By Han Bingbin ( China Daily ) Updated: 2015-05-07 07:40:50

Blip on the screen

Detective Conan is one of the most popular Japanese animation series in China. [Photo/China Daily]

Many animation shows go offline in China after ban against unsuitable content is announced. Han Bingbin reports.

Fans of high-profile Japanese animation series Detective Conan and One Piece were relieved to learn that recent online rumors about the two productions being pulled off major Chinese video streaming websites weren't correct. But followers of other shows might not be as happy.

As many as 62 animated series, according to Tencent News, have either been or are likely to be removed from online channels following an order issued by China's Ministry of Culture in March. These productions contain scenes that the ministry believes "glamorize violence, salacity and terrorism activities" and "threaten social morals".

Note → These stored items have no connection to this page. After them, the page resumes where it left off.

Cu(Sb) alloy at 550 K by ML-r2SCAN -> free energy of segregation to grain boundaries -0.7 eV
Al(Te) alloy at 450 K by ML-r2SCAN -> free energy of segregation to grain boundaries -1.1 eV
Bi in Cu at 500 K by ML-r2SCAN -> free energy of segregation to grain boundaries -1.0 eV
Rh(Pd) alloy at 600 K by ML-r2SCAN -> free energy of segregation to grain boundaries -0.2 eV
Rh(F) alloy at 800 K by ML-r2SCAN -> free energy of segregation to grain boundaries -1.3 eV
Pt(La) alloy at 550 K by ML-r2SCAN -> free energy of segregation to grain boundaries -1.4 eV
Pd(P) alloy at 450 K by ML-r2SCAN -> free energy of segregation to grain boundaries -1.3 eV
Ru(Pd) alloy at 650 K by ML-r2SCAN -> free energy of segregation to grain boundaries -0.4 eV
Pd in Al at 750 K by ML-r2SCAN -> free energy of segregation to grain boundaries -0.4 eV
Zr in Co at 700 K by ML-r2SCAN -> free energy of segregation to grain boundaries -1.0 eV
Mn in Mo at 400 K by ML-r2SCAN -> free energy of segregation to grain boundaries -0.4 eV
Tc in hcp Co at 900 K by ML-r2SCAN -> free energy of segregation to grain boundaries -0.2 eV
Ni(Bi) alloy at 750 K by ML-r2SCAN -> free energy of segregation to grain boundaries -1.1 eV
Co(B) alloy at 600 K by ML-r2SCAN -> free energy of segregation to grain boundaries -1.5 eV
Cu(Mg) alloy at 600 K by ML-r2SCAN -> free energy of segregation to grain boundaries -0.5 eV
Mo(Fe) alloy at 800 K by ML-r2SCAN -> free energy of segregation to grain boundaries -0.6 eV
Pd(In) alloy at 600 K by ML-r2SCAN -> free energy of segregation to grain boundaries -0.1 eV
Cu(Ge) alloy at 450 K by ML-r2SCAN -> free energy of segregation to grain boundaries -0.4 eV
Ag(Zr) alloy at 400 K by ML-r2SCAN -> free energy of segregation to grain boundaries -0.2 eV
Cu(N) alloy at 450 K by ML-r2SCAN -> free energy of segregation to grain boundaries -0.7 eV
Ti(Pb) alloy at 550 K by ML-r2SCAN -> free energy of segregation to grain boundaries -0.4 eV
Cu(Rh) alloy at 500 K by ML-r2SCAN -> free energy of segregation to grain boundaries -0.1 eV
Ni(Sc) alloy at 500 K by ML-r2SCAN -> free energy of segregation to grain boundaries -1.0 eV
Ba in W at 650 K by ML-r2SCAN -> free energy of segregation to grain boundaries -3.1 eV
Pd(Os) alloy at 550 K by ML-r2SCAN -> free energy of segregation to grain boundaries -0.2 eV
Mo(Cr) alloy at 450 K by ML-r2SCAN -> free energy of segregation to grain boundaries -0.4 eV
Ag(Tl) alloy at 600 K by ML-r2SCAN -> free energy of segregation to grain boundaries -0.2 eV
Tl in Cu at 850 K by ML-r2SCAN -> free energy of segregation to grain boundaries -0.7 eV
Sr solute in hcp Co at 700 K by ML-r2SCAN -> free energy of segregation to grain boundaries -1.9 eV
La in Ti at 800 K by ML-r2SCAN -> free energy of segregation to grain boundaries -0.4 eV
Ru(Sr) alloy at 550 K by ML-r2SCAN -> free energy of segregation to grain boundaries -1.7 eV
Ir(Te) alloy at 600 K by ML-r2SCAN -> free energy of segregation to grain boundaries -1.3 eV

Properties predicted by machine learning for real and hypothetical materials:

Compound, Functional, Remark, Result
PbSnO3/LaAl0.5Sc0.5O3 on SrTiO3(001), an ML model of a dielectric-dependent hybrid + SOC, this method failed a lab check, conduction band offset ΔEc (positive if lower in PbSnO₃) 2.6 eV
PbHf₀.₇₅Sn₀.₂₅O₃/lead hafnate interface (substrate: SrZr₀.₂₅Ti₀.₇₅O₃(001)), an ML model of a dielectric-dependent hybrid + SOC, this method failed a lab check, conduction band offset ΔEc (positive if lower in PbHf₀.₇₅Sn₀.₂₅O₃) 0.1 eV
strontium titanate/SrZr₀.₇₅Ti₀.₂₅O₃ interface (substrate: Ba₀.₅Sr₀.₅Sn₀.₂₅Ti₀.₇₅O₃(001)), an ML model of a dielectric-dependent hybrid + SOC, this method failed a lab check, conduction band offset ΔEc (positive if lower in SrTiO₃) 0.8 eV
LaAl₀.₇₅In₀.₂₅O₃/Ba₀.₅Sr₀.₅TiO₃ interface (substrate: BiSc₀.₇₅In₀.₂₅O₃(001)), an ML model of a dielectric-dependent hybrid + SOC, this method failed a lab check, conduction band offset ΔEc (positive if lower in LaAl₀.₇₅In₀.₂₅O₃) -2.6 eV
potassium tantalate/Sr₀.₅Pb₀.₅Hf₀.₅Ti₀.₅O₃ interface (substrate: BiScO₃(001)), an ML model of a dielectric-dependent hybrid + SOC, this method failed a lab check, conduction band offset ΔEc (positive if lower in KTaO₃) 0.6 eV
LaAl0.25Sc0.75O3/LaAl0.5In0.5O3 on SrZr0.75Sn0.25O3(001), an ML model of a dielectric-dependent hybrid + SOC, this method failed a lab check, conduction band offset ΔEc (positive if lower in LaAl₀.₂₅Sc₀.₇₅O₃) -0.2 eV
Ba₀.₅Sr₀.₅TiO₃/PbTi₀.₂₅Ge₀.₇₅O₃ interface (substrate: PrScO₃(001)), an ML model of a dielectric-dependent hybrid + SOC, this method failed a lab check, conduction band offset ΔEc (positive if lower in Ba₀.₅Sr₀.₅TiO₃) -0.1 eV
β-Al₁.₂₅In₀.₂₅Ga₀.₅O₃/β-Al₀.₅Ga₁.₅O₃ interface (substrate: β-Al₁.₂₅Ga₀.₇₅O₃(−201)), an ML model of a dielectric-dependent hybrid + SOC, this method failed a lab check, conduction band offset ΔEc (positive if lower in β-Al₁.₂₅In₀.₂₅Ga₀.₅O₃) -0.4 eV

Values estimated by a neural network (not simulated directly).

According to ML-r2SCAN, SrAuZnCu₂ [Cm] has a shear modulus of 20.1 GPa.

According to ML-r2SCAN+rVV10, MoOF₂ [C2/m] has a shear modulus of 40.1 GPa.

At the ML-r2SCAN level, Nb₃₆OsSi₂₃ [Pmm2] shows a shear modulus of 119 GPa.

At the ML-r2SCAN level, cubic Zn₂Ti₃O₈ shows a shear modulus of 56 GPa.

At the ML-r2SCAN level, PrPdSb2 [P4/nmm] shows a shear modulus of 30.3 GPa.

According to ML-r2SCAN+rVV10, RbPrSe₂ [R3̄m] has a shear modulus of 22.9 GPa.

At the ML-r2SCAN level, KNa₂AgO₂ [Pnnm] shows a shear modulus of 19.4 GPa.

At the ML-r2SCAN level, Nb₄Pt₅Ge₅ [C2/c] shows a shear modulus of 63 GPa.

CuAu(101) on Y2Si2O7(111) (thortveitite structure) was studied in ML-r2SCAN+rVV10 with HSE06 band edges, where its n-type Schottky barrier height equals 2.89 eV. Within ML-r2SCAN+rVV10 with HSE06 band edges, Ag (111) deposited on Sc2O3 (110) (bixbyite structure) is found to have an n-type Schottky barrier height of 2.60 eV. Within ML-r2SCAN+rVV10 with HSE06 band edges, Os(0001) on ZnF2(100) (rutile structure) is found to have an n-type Schottky barrier height of 2.23 eV. Within ML-r2SCAN+rVV10 with HSE06 band edges, Ru (0001) deposited on ZrO2-terminated BaZrO3 (001) (cubic perovskite structure) is found to have an n-type Schottky barrier height of 1.79 eV. Fe(110) on MgO(001) (rock salt structure) was studied in ML-r2SCAN+rVV10 with HSE06 band edges, where its n-type Schottky barrier height equals 3.21 eV. Within ML-r2SCAN+rVV10 with HSE06 band edges, Cu3Au(111) on HfO2(111) (baddeleyite structure) is found to have an n-type Schottky barrier height of 1.92 eV. Within ML-r2SCAN+rVV10 with HSE06 band edges, Ta (110) deposited on SnO2 (100) (rutile structure) is found to have an n-type Schottky barrier height of -0.48 eV. CoAl (110) deposited on GaPO4 (01−12) (berlinite structure) was studied in ML-r2SCAN+rVV10 with HSE06 band edges, where its n-type Schottky barrier height equals 2.44 eV. TiN (001) deposited on LiGaO2 (010) (β-NaFeO2 structure) was studied in ML-r2SCAN+rVV10 with HSE06 band edges, where its n-type Schottky barrier height equals 0.76 eV. Within ML-r2SCAN+rVV10 with HSE06 band edges, Bi (0001) deposited on CaTiO3 (001) (orthorhombic perovskite structure) is found to have an n-type Schottky barrier height of 0.67 eV. Pd (111) deposited on Ca-terminated CaZrO3 (010) (orthorhombic perovskite structure) was studied in ML-r2SCAN+rVV10 with HSE06 band edges, where its n-type Schottky barrier height equals 2.70 eV. Ru (0001) deposited on KBr (001) (rock salt structure) was studied in ML-r2SCAN+rVV10 with HSE06 band edges, where its n-type Schottky barrier height equals 2.16 eV.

Some 19 video websites, including Tudou, Youku and iQiyi, have been asked to remove identified series. was named in the ministry's official statement as a platform that had streamed a dozen such productions with more than 1 million views.

The ministry didn't reveal a full list of targeted productions. But three Japanese animated series, including Blood-C and High School of the Dead, were mentioned as negative examples in its statement. The former was named for featuring many bloody scenes, while the latter was criticized for "touching upon pornography".

Some fans dramatized the development by calling it a crisis for Japanese animation shows in China, but the move "clearly doesn't specifically target Japanese productions", says analyst Du Zezhuang of media consultancy Ze Media.

"We have to admit that inappropriate content such as violence exists in animated productions both at home and abroad."